There is an absolute deluge of low to middling quality Medium articles (a portentous choice of name for the brand) alleging to teach some machine learning thing. Hallmarks of the genre are inflated and generic claims, an overly long title to squeeze in those SEO keywords (“XGBoost is the only algorithm you need as a data scientist working at a startup in 2023”), followed by some code snippets that work only on one machine, and only in particular circumstances, and in any case would be much easier divined from the documentation. I think this is driven by essentially the same forces as grifty tweets: we live in a clout economy.

I fear that some of the lower quality tutorials are written by early career folks, feeling pressure to have articles to their name. Sharing one’s understanding is a laudable goal, and I recognise that it is valuable to people new to a field to write tutorials as well as consume them, both didactically, and as a reputation building exercise. Certainly, given the ubiquity of Twitter among technologists, having a visible online presence is a career benefit. (Am I not engaged in fundamentally the same activity, right now? I am). But, aside from being condescending, I don’t think “beginners, right?” explains the phenomenon. My complaint is not that the internet is overrun by tutorials that are too introductory, it’s that we’re drowning in faux-educational content that is simply... bad.

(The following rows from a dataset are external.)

LiSi2Y4Zn [I4/mcm, no. 140] by r²SCAN -> volume per atom 23.7 Å³ per atom
CdZnSn2O6 [R3] by r²SCAN -> calculated minimum vertical gap between the valence and conduction bands 2.05 eV
O7Y2Zr2 pyrochlore by r²SCAN -> self-trapping energy for holes 0.57 eV, hole polaron level above the VBM 1.87 eV
Hf5Pd16ScSi7 [I4mm, no. 107] by LDA -> ρ 11.02 g/cm^3, E_compound − E_competing phases 47 meV atom⁻¹, electronic density of states at the Fermi level N(E_F) 0.41 per eV per atom
Hf3MgN [P-3m1, no. 164] by r²SCAN -> ρ 10.45 g/cm^3, E_compound − E_competing phases 74 meV atom⁻¹, cohesive energy of the solid 5.88 eV/atom, electronic density of states at the Fermi level N(E_F) 0.67 per eV per atom
C6NaNb9S6(0001) surface [P-31m, no. 162] by r²SCAN -> work function 2.96 eV
Fe4GaMn(001) surface [P-1, no. 2] by r²SCAN -> surface formation energy 1.97 J/m^2
MgNiIn4Al4F30 [P-1] by r2SCAN+rVV10 -> rigidity modulus 39 GPa, tensile modulus 90 GPa
MoO7Po2 [Pmn2_1, no. 31] by r2SCAN+rVV10 -> volume per atom 15.6 Å³ per atom
Ba13Hg2Te13 [I4/mmm] by r2SCAN+rVV10 -> ρ 5.44 g/cm^3, E_compound − E_competing phases 25 meV atom⁻¹, cohesive energy of the solid 4.17 eV/atom
chalcopyrite As2SiZn [I-42d, no. 122] by r²SCAN -> ρ 4.71 g/cm^3, E_compound − E_competing phases -111 meV atom⁻¹; vs expt.: density 4.7 g/cm³ (chalcopyrite)
ilmenite-type NaNbO3 [R-3] by r²SCAN -> compression modulus 87 GPa; vs expt.: NaNbO3 (Pbcm): bulk modulus 157.5 GPa (298 K)
HfN3Sc2 [P-3m1, no. 164], neutral nitrogen-site vacancy (V_{N}) by r²SCAN -> total magnetic moment change ΔM upon vacancy formation 0.00 μB
rutile GeO2 by DD-r2SCANH with spin-orbit coupling -> calculated E_gap 4.97 eV; vs expt.: band gap 4.6 eV (rutile)
Al2Bi2CdSr2Zr11 [I4/mmm, no. 139] by PBEsol -> ρ 6.92 g/cm^3, E_compound − E_competing phases 24 meV atom⁻¹, electronic density of states at the Fermi level N(E_F) 0.76 per eV per atom
Co3NPt [Pm-3m, no. 221] by r²SCAN -> formation energy from the elements -0.04 eV/atom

Computed values

cubic GaSc3 in Pm-3m by SevenNet-0 (machine-learned potential) -> Hill shear modulus 11.77 GPa, Hill-averaged Young's modulus 33.44 GPa, ΔE relative to P63/mmc 7.38 meV/atom, Poisson's ratio (Hill) 0.421
tetragonal Sn2AuPt9 in P4/mmm, +2% biaxial strain parallel to (001) by HSEsol -> mean atomic volume 16 Å³ per atom
Sc4CoPt3 in Pmm2 by r²SCAN (remark: doubtful) -> highest spin magnetic moment among all atomic sites 0.998 μ_B
hexagonal Bi2Ge3O9 in P63/m by r²SCAN+D3(BJ) -> mean atomic volume 15 Å³ per atom [measured: volume = 14.86 Å³/atom (diffraction)]
orthorhombic C3Si5 in Pmm2 by r²SCAN -> mean atomic volume 13 Å³ per atom
Pb3SnSe3Te in Amm2 by r²SCAN (remark: doubtful: the gap is so narrow that the bands may be crossed or inverted) -> computed direct gap E_g,dir 0.067 eV
monoclinic FeNa2GeS4 in C2, parallel spins by r²SCAN -> net spin moment 0.5 Bohr magnetons per atom
orthorhombic ZnZr2N in Cmcm by rev-vdW-DF2 -> N(E) within ~0.2 eV of E_F 0.499 states/eV per atom
trigonal Ta2SnS2Se4 in P3m1 by rev-vdW-DF2 -> mean atomic volume 23 Å³ per atom
monoclinic SnCa4GeS6 in C2/m by HSE -> enthalpy of formation -1.6 eV/atom
tetragonal CdCo2Fe in P4/mmm by rMS-RPBEl -> N(E) within ~0.2 eV of E_F 0.514 states/eV per atom, Fermi velocity averaged over the Fermi surface 4.273 10⁵ m/s, spin polarization near the Fermi level -47.47 %, highest spin magnetic moment among all atomic sites 2.900 μ_B
monoclinic ZnHgBe2TeSe3 in Cm by r²SCAN -> unit cell dimension a 27.63 Å, unit cell dimension b 3.977 Å, unit-cell edge length c 6.875 Å, ρ 5.884 g/cm³, mean nearest-neighbour distance 2.390 Å, β (conventional cell) 104.3 °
DFT results

Q: What does r2SCAN give for a tin-vacancy complex in diamond cubic elemental silicon [Fd-3m] (overall spin moment 1 μB when the defect charge is +1, 2 μB when it is 0) (remark: it has rearranged away from the named sites; the spin is unsure; depends on the cell's size; this method missed its lab check)?
A: The E(+1/0) - E_VBM is 0.11 eV and the E_CBM - E(+1/0) is 0.67 eV.

Q: What does r2SCAN+rVV10 on r2SCAN geometries give for brittle cleavage parallel to the (0001) crystallographic plane of SiO2 (silicon(IV) oxide) [P3121] (α-quartz prototype, cleavage plane between layers spaced by 0.54 Å, terminating species O on each side) (remark: not checked against measurements)?
A: The unrelaxed cleavage energy (total for both faces) is 7.27 J m⁻² and the peak cohesive stress in unrelaxed cleavage, approximated by the stress at r2SCAN's peak-stress opening is 57.4 GPa.

Task: estimate the transition-state theory on optB88-vdW//r2SCAN+rVV10 result for tricarbonyl(trimethylenemethane)ruthenium adsorbed on a full inhibitor layer of benzenethiol (bound by PhSH + NH2* → C6H5S* + NH3; 3.4 per nm²), less one molecule per cell, on amorphous Si3N4, surface groups: 4.3 NH2/nm² + 4.3 NH/nm² (supercell area 1.16 nm², p_gas = 10 Pa) (remark: not checked against measurements; one patch of a glass that a learned potential made; the slab has a lower form; with estimated vibrations).
Answer: base-10 logarithm of the equilibrium fractional coverage of the intact adsorbate at 250 °C, without reactions -7.8

Q: What does r2SCAN ΔSCF on r2SCAN+rVV10 geometries give for a C atom (bonded to 2 H, C and Al; one of 2 alike) of intact adsorbed AlEt3 on bare TiN (100) substrate (adsorbed at an areal density of 0.86/nm²) (remark: not checked against measurements)?
A: The initial-state part of the C 1s shift (relative to C bonded to 2 H, C and Al in gaseous AlEt3, after adding the adsorbate-free surface's work function) is -0.17 eV.

Q: What does r2SCAN on r2SCAN+rVV10 geometries give for a free-standing (211) film of 5 cation layers cut from antipolar orthorhombic (Pbca) ZrO2 (indexed on a 10.1 × 5.3 × 5.1 Å cell, at -1.5% biaxial strain, bare) (remark: not checked against measurements)?
A: The surface energy per unit area (mean of both faces, relative to the equally strained crystal) is 1.17 J m⁻², the total energy referenced to the zero-strain bulk monoclinic phase (space group P21/c) is 386.6 meV per cation, the parent-crystal energy at the film's strain, referenced to the bulk monoclinic P21/c phase at zero strain is 65.3 meV per cation and the absolute electrostatic potential energy difference between the vacuum regions on either side of the slab is 0.00 eV.

Q: What does r2SCAN give for an interstitial N2 molecule in amorphous InGaZnO4 (cooled at 270 K/ps) (at a site beside a void where it rests at charge 0 as an N2 molecule, with N bonded to no metal, and N bonded to no metal, Fermi level at the conduction band minimum, against N2 gas) (remark: a learned potential made the glass; not checked against measurements; without dispersion; one site in one model)?
A: The E_form, charge state 0 is 0.47 eV.

Task: estimate the rev-vdW-DF2 result for CH3CH(CH3)CHC(CH3)CH3* → CH3C(CH3)CHC(CH3)CH3* + H* on Ru(0001) (remark: not checked against measurements).
Answer: reaction energy relative to isolated adsorbed species, without coadsorbate interactions -0.55 eV

Task: estimate the r2SCAN ΔSCF result for an O atom (of a hydroxyl; neighbours Ga at 1.88 Å (which has 5 O), In at 2.42 Å (5 O); H at 0.972 Å; 0.97 Å from the defect) at interstitial H (charge -1; as a hydroxyl; nearest metals Ga at 2.4 Å, In at 2.8 Å, In at 2.9 Å, In at 3.1 Å and Ga at 3.1 Å) in amorphous indium gallium zinc oxide with an atomic ratio of In:Ga:Zn = 3:2:1 (remark: a learned potential made the glass; metals trap two of the electrons, and in HSE06 such forms are almost never as stable as charge +1; includes a lasting rearrangement of the glass; without the cell's charged background, about 0.2 eV higher per unit of positive charge).
Answer: O 1s core-level shift (CLS) from the mean O binding energy in the pristine film 0.97 eV

Task: estimate the optB88-vdW//rev-vdW-DF2 result for SiH4 adsorbed on Mo(110) precovered with 5.3 Cl per nm² (1.12 nm² cell) (remark: the same calculation in rev-vdW-DF2 missed its lab check on clean surfaces; the layer rearranges into a higher form than its reference, and a lower one may exist; it may split as it lands; an adsorbed state may be short-lived).
Answer: adsorption energy relative to that on the clean surface (positive = destabilized) 0.83 eV

Q: What does LAK + Landauer transport give for C in fcc Cu (at the Σ7 (321)[-111] STGB) (solute in interstitial positions, 1.05 per nm² of boundary area) (remark: the same calculation in r2SCAN missed its lab check on pure metals' clean boundaries; may not be converged)?
A: The added area-specific resistance vs. the undoped boundary is 0.12 fΩ m², the Sharvin-corrected specific resistance is 0.282 fΩ m², the average probability of electron reflection is 24.4 % and the Landauer conductance per unit area is 0.8634 ×10¹⁵ S/m².

Task: estimate the r2SCAN result for zinc replacing aluminum in corundum (aluminum(III) oxide) (charge -1, atom: Al with 6 O at 1.90 to 1.92 Å, 2.7 Å from the defect).
Answer: Al Bader charge q (ground state) 2.52 e and Al Bader charge variation ΔQ with respect to the perfect lattice 0.00 e

Q: What does RPBE + dilute-defect thermodynamics with r2SCAN vibrations give for Rh vacancy in RhSi [P213] (remark: the same calculation in r2SCAN missed its lab check on diffusion in compounds)?
A: The log10 ceq (per lattice site) at 400 °C, stoichiometric composition is -7.0, the log10 of the equilibrium defect site fraction (per lattice site) at 400 °C, 0.2 at.% Rh excess is -11.5 and the log10 of the equilibrium defect site fraction (per lattice site) at 400 °C, 0.2 at.% Si excess is -2.4.

Q: What does rev-vdW-DF2 give for an adlayer of EtCp on Si-terminated CoSi2(111) (1.49 nm² cell)?
A: The eΦ at an adsorbate coverage of 2.7 per nm² is 3.59 eV, the mean Bader partial charge summed over each adsorbate, at 2.7 adsorbates per square nanometer is -0.80 e, the eΦ at an adsorbate coverage of 4.0 per nm² is 4.29 eV, the mean Bader partial charge summed over each adsorbate, at 4.0 adsorbates per square nanometer is -0.59 e, the eΦ at an adsorbate coverage of 4.7 per nm² is 4.05 eV and the mean Bader partial charge summed over each adsorbate, at 4.7 adsorbates per square nanometer is -0.59 e.

Task: estimate the HSE06 result for an O vacancy in amorphous In-Ga-Zn oxide (In:Ga:Zn = 3:1:1) (168-atom sample no. 1, Fermi level at the conduction band minimum, against ½O2) (remark: a learned potential made the glass; not checked against measurements).
Answer: formation energy at the most stable site in charge state +2 1.64 eV and formation energy at the most stable site in charge state 0 2.53 eV

Q: What does r2SCAN give for an H atom (neighbours Zn at 1.62 Å (which has 3 O), Zn at 1.84 Å (4 O); nearest O at 2.38 and 2.72 Å) at an O vacancy holding two H (charge 0; as two H on metals; the missing O was bonded to 2 In, 1 Ga and 1 Zn; nearest metals In at 2.1 Å, In at 2.1 Å, Ga at 2.3 Å, Zn at 2.8 Å and Ga at 3.3 Å) in amorphous indium gallium zinc oxide with an atomic ratio of In:Ga:Zn = 3:1:2 (remark: such values missed their lab check, which had only other elements; a learned potential made the glass; includes a lasting rearrangement of the glass)?
A: The ²H QCC (C_Q) is 0.053 MHz and the electric field gradient asymmetry parameter is 0.37.

Q: What does r2SCAN+rVV10 give for pseudomorphic Ta on Mg(0001)?
A: The ε_min relative to the film's own bcc (110) (tensile > 0) is -3.6 %, the algebraically larger principal epitaxial strain, with the film's own bcc (110) as the unstrained reference (tensile positive) is 18.1 % and the film strain from lattice misfit, fcc (111) at the same volume per atom as the unstrained state (positive for tension) is 8.2 %.

Q: What does B3LYP-D4/C-PCM with no outer waters give for aqueous [NiF2(H2O)4] (octahedral, triplet)?
A: The length of the O–H bond to the most positive H atom is 0.971 Å, the vibrational ZPE is 264.1 kJ/mol and the coordination number of Ni is 6.

Q: What does r2SCAN give for nitrogen substituting for oxygen in amorphous indium gallium zinc oxide (In:Ga:Zn = 1:3:2) (charge +1, as N bonded to an O, with O bonded to Ga at 1.87 Å, Zn at 2.16 Å, and N bonded to Ga at 1.91 Å, Ga at 1.92 Å, In at 2.33 Å) (remark: a learned potential made the glass)?
A: The R_O-N is 1.504 Å, the harmonic wavenumber of the highest localised defect vibration (host immobilised) is 846 cm⁻¹, the Bader effective charge of that O is -0.86 e and the Bader effective charge of that N is -0.96 e.

Q: What does ωB97M-V//ωB97X-D3(BJ) give for gaseous CoCl(OH)⁻ (anion of: chloro(hydroxo)cobalt)?
A: The spin degeneracy of the electronic ground state is 3.

Q: What does r2SCAN+rVV10//rev-vdW-DF2 give for CH2/t-WSi2(112) (Si-terminated) (remark: the same calculation in rev-vdW-DF2 missed its lab check; the surface itself rearranges)?
A: The E_f (vs. CH4(g), H2(g)) is 0.51 eV.

Q: What does r2SCAN + Landauer transport give for oxygen as an impurity at the asymmetrical 52.2° (3 -4 0)//(2 -11 10) boundary (Σ = 75) in NiAl with the CsCl structure (lowest arrangement found, 3.25 solute atoms per nm²) (remark: this method missed its lab check on pure metals' clean boundaries; a lower structure may exist; may depend on the cell's size; may not be converged)?
A: The Sharvin-corrected specific resistance is 1.01 fΩ m², the ⟨R⟩ for electrons impinging from the (3 -4 0) grain is 50.9 %, the ⟨R⟩ for electrons impinging from the (2 -11 10) grain is 51.3 % and the Landauer conductance per unit area is 0.5038 ×10¹⁵ S/m².

Q: What does ωB97M-V without VV10//ωB97X-D3(BJ) give for gaseous PH(tBu) (name: (tert-butyl)hydridophosphorus) (remark: not checked against measurements)?
A: The mean static electronic polarizability ⟨α⟩ is 11.8 Å³.

Task: estimate the DD-PBE0 on HSE06 geometries result for fluorine replacing oxygen in polar orthorhombic hafnium(IV) oxide [Pca21] (charge 0, spin 1/2, on the O site with 3 Hf at a mean 2.10 Å, about C1 symmetry, nucleus: O with 3 Hf at 2.03 to 2.17 Å, 2.17 Å from the atom with the most spin) (remark: this charge is never the stable one; the electron may be partly the host's own).
Answer: a_iso(¹⁷O) -13.5 MHz, A_dip(¹⁷O) (A∥ = A_iso + 2A_dip) -5.41 MHz, electric quadrupole interaction constant eQV_zz/h of O-17 1.95 MHz and local spin population from Voronoi analysis 0.071 electrons

Task: estimate the rev-vdW-DF2 result for Al(CH3)2Cl(ads) + Ti(CH3)Cl3(ads) → Al(CH3)2Cl2(ads) + Ti(CH3)Cl2(ads) on Al-terminated γ-TiAl(110) (remark: this method missed its lab check; the saddle is only one stage's, and another may be higher; DFT didn't follow the whole path).
Answer: Ea relative to separately adsorbed reactants 0.86 eV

I put it to you that regardless of where you are in your career, you are better served by writing one good article than any number of poor ones.

I hereby promise never to grift. I won’t promise never to do anything low effort, because sometimes a low effort thing is still valuable (for instance, when an idea is novel and otherwise not going to be shared). But I’ll do my absolute best to always respect any prospective reader’s time. Anything you read from me will have been subject to thought from an actual, conscious human, making an earnest effort.